David Stern, Director (Company)

Answered Thu

The best way to evaluate this is by looking at the audiences. When I started playing in 1968, we were young kids playing for young kids. There was excitement when a major artist like the Beatles, Stones, Hendrix, etc. were about to release new music. We would get together in the basement of the one kid who had enough money to buy an album, and analyze the music for hours.

Today, even the most progressive bands are playing from an older audience. Alternative clubs are populated by 40 somethings who would never have entered a rock club in the 60s. Rock, today, is like jazz was in the 60s. There were brilliant musicians and passionate fans, but the last great outburst of creativity, bebop, was already passe’.

Let’s look at some data points:


The basic components of rock haven’t changed since the late 60s. I first started performing in 68, yet there is not a single piece of rock music published today that I could not play.

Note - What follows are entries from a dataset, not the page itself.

{"compound": "HgGaSbTe", "space_group": "R3m", "method": "PBEsol+D3(BJ)", "E_form [eV/atom]": -0.10}
{"compound": "BaCaV2O7", "space_group": "C2", "method": "HSE06 hybrid DFT", "E_form [eV/atom]": -2.88}
{"compound": "intermetallic YFeGa", "space_group": "#129", "method": "DFT (PBEsol)", "E_form [eV/atom]": -0.36}
{"compound": "zirconium zinc carbide Zr5Zn2C3", "space_group": "#166", "method": "vdW-DF3-opt1", "remark": "doubtful: it includes the strain energy of another functional's geometry", "E_form [eV/atom]": -0.68}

Calculated properties

With r2SCAN+rVV10, we obtain for the (01-1) face of KTe2F9 in P-1 a surface energy γ of 0.2 J/m².

Calculations on the (310) surface of A15 Mo3Sn in Pm-3n with DFT-r2SCAN yield a surface energy γ of 2.3 J/m².

With DFT-r2SCAN, we obtain for the (100) surface of Zr6Ru7Ga17 in Fm-3m a surface energy γ of 1.8 J/m².

Calculations on the (101) face of LuBi17In6O36 in P1 with DFT-r2SCAN yield a surface energy γ of 0.4 J/m².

Simulation summary

Calculations on triclinic YAl2AsSe6 (space group P1) with DD-r²SCANH with spin-orbit coupling yield an excess of the least direct gap over the band gap by DD-r2SCANH of 0.00 eV. Calculations on TlInTe (space group P-3m1) (wavelength: 633, thickness: 10) with PBEsol, from the optical spectrum yield a plasma energy of the free electrons of 3.69 eV.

Calculated properties

gaseous SbF2⁻, singlet, anion of: antimony difluoride by ωB97X-D3(BJ) → distance from the antimony centre to a ligand fluorine atom 1.989 Å, F–Sb–F angle 94 deg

Calculations on nickel chromate [Cmcm] (biaxially strained by +1.6% in the (001) plane) with DFT-PBE yield a largest spin moment on one atom of 1.515 μB.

Computed values

crystal	theory	remark	result
cubic InP(100) with a monoclinic Ga4GeO8(001) overlayer, fit 2	r2SCAN+rVV10	-	work of separation 0.733 J m-2; shortest nearest-neighbor distance across the interface 2.18 Å; dipole potential step across the interface 0.328 eV
cubic Pt(111)/tetragonal CaCrO4(100) interface	r2SCAN+rVV10 with HSE06 band edges	this method failed a lab check: a barrier's change between two metals on one substrate	ΦBn 0.370 eV; ΦBp 3.19 eV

By contrast, there is no way a guitarist trained in 1918 could use the same style of playing in 1968. 

Rock is stagnate.

All the industry energy is in EDM, Pop and and Pop R & B. Kids don’t listen to rock, en masse. 34.8% of 18 -29 year olds claim rock as their preferred format. By contrast, 58.3% of 50 to 64 year olds claim rock as their preferred format.

Rock is old geezer music.

The performers of rock are aging. From the surviving Beatles, Who, Kinks, Stones, etc. the age of the musicians is mid 70s to early 80s. Punks are in the their late 60s.

Even the most recent important musicians, like Radiohead, are middle-aged. Jonny Greenwood is the youngest, at 47, and much of his creative energies, these days, go to film scores.

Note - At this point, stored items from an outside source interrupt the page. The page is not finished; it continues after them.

Calculated properties

r2SCAN+rVV10 predicts that Cs₂KZrCl₆ (Fm3̄m) has an electron effective mass of 2.60 m₀.
r2SCAN+U gives Na₂CuRhF₈ (C2/m) a ΔH_f of -2.24 eV atom⁻¹.
r2SCAN+SOC predicts that Mg₃NiPd₁₂ (P4/mmm) has a magnetic anisotropy constant K of 0.12 MJ/m³, a magnetic anisotropy energy (MAE) of 0.18 meV per magnetic atom and a spin magnetisation of 0.10 T.
r²SCAN gives Mg₃MnH₇ (P6₃/mmc) an electron effective mass in the ab plane of 1.4 m₀ and a m_e*[001] of 1.3 m₀.
r²SCAN gives Y2Pt4P3 (I-4m2) an electronic DOS at the Fermi energy of 0.25 per eV per atom.
r2SCAN+rVV10 shifted to the HSE06 gap predicts that Cs₃SnPS₇ (P1̄) has a photon energy at which the direct absorption coefficient reaches 1 μm⁻¹ of 3.40 eV, a calculated optical absorption onset relative to E_g of 0.25 eV, a photon energy at which the direct absorption coefficient reaches 10 μm⁻¹ of 3.60 eV, an α at 589 nm (direct transitions only) of 0.00 per μm and an ideal solar cell efficiency for a 0.5 μm thick absorber with direct absorption only of 1.7 %.
r2SCAN+rVV10 predicts that KLi2LaI6 (R3) has a V_zz(K) of 0.69 ×10²¹ V/m², a K-site field-gradient asymmetry parameter of 0.00, a K quadrupolar coupling magnitude of 1.01 MHz, a highest NQR transition frequency for K of 0.504 MHz, a V_zz(La) of 2.24 ×10²¹ V/m² and a La-site field-gradient asymmetry parameter of 0.00.
r2SCAN+rVV10 shifted to the HSE06 gap predicts that C₂H₈N₂ (P2₁/c) has a photon energy at which the direct absorption coefficient reaches 1 μm⁻¹ of 6.29 eV, a calculated optical absorption onset relative to E_g of 0.28 eV, a photon energy at which the direct absorption coefficient reaches 10 μm⁻¹ of 6.59 eV, an α at 589 nm (direct transitions only) of 0.00 per μm and an ideal solar cell efficiency for a 0.5 μm thick absorber with direct absorption only of 0.0 %.
r²SCAN gives Tl2CuCdF6 (I4/mmm) a spacing between the uppermost valence band and the next one of like spin of 0.58 eV.
r2SCAN+U predicts that NASICON-type MnTi₄(PO₄)₆ has a C15 of -0.9 GPa.
r2SCAN+rVV10 predicts that PbCeAg2Cl8 (P2/m) has an average Bader volume per Ag atom of 19.4 Å³, an average Bader volume per Pb atom of 24.1 Å³, an average Bader volume per Ce atom of 18.0 Å³ and an average Bader volume per Cl atom of 30.6 Å³.
r²SCAN gives CsDy₂CuS₄ (Cmcm) a nearest-neighbour bond length d(Cu–S) of 2.33 Å, a nearest-neighbour bond length d(Dy–S) of 2.70 Å and a nearest-neighbour bond length d(Cs–S) of 3.32 Å.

By contrast, most performers in the 60s and 70s were in their late teens to early 20s.

Because of the ease and fun of playing rock, millions of songs have been written. All of the chord changes that are pleasing to the ear have been used up and most of the emotional depth of the human soul have been expressed.

Groups that do have a brief period in the sun, these days, do so by mining the palette of the past. Can anybody give me a Greta Van Fleet?

My position is that the next “big thing” will come from left field, and we won’t recognize it at the time. Here are a few things that I have noticed:

It seems like that it has been awhile since the last big “youth culture” movement. Hipsterism was a late 20s, early 30s thing, not widely adapted and generally disdained. Hip Hop culture is the last mass movement, and it is long in the tooth and generally urban. The last major rock youth movement was Grunge, a mid 80s/early 90s phenomenon simultaneously with Goth. There was a minor and regional flowering of Emo in the early 2000s. 

So, we have probably gone 25 years without a major rock-based youth culture. We have gone 20 years without a noticeable subculture that was previously unrecognized before, of any kind.

The internet has caused a splintering of taste. The constraints of availability caused mass movements, in the past. Now, everybody can self-select their micro-movement.

So, yes, there are many good rock musicians playing interesting music, but the sociological factors turning rock into a vibrant movement - the war, counterculture, newness, lack of alternative choice, have changed.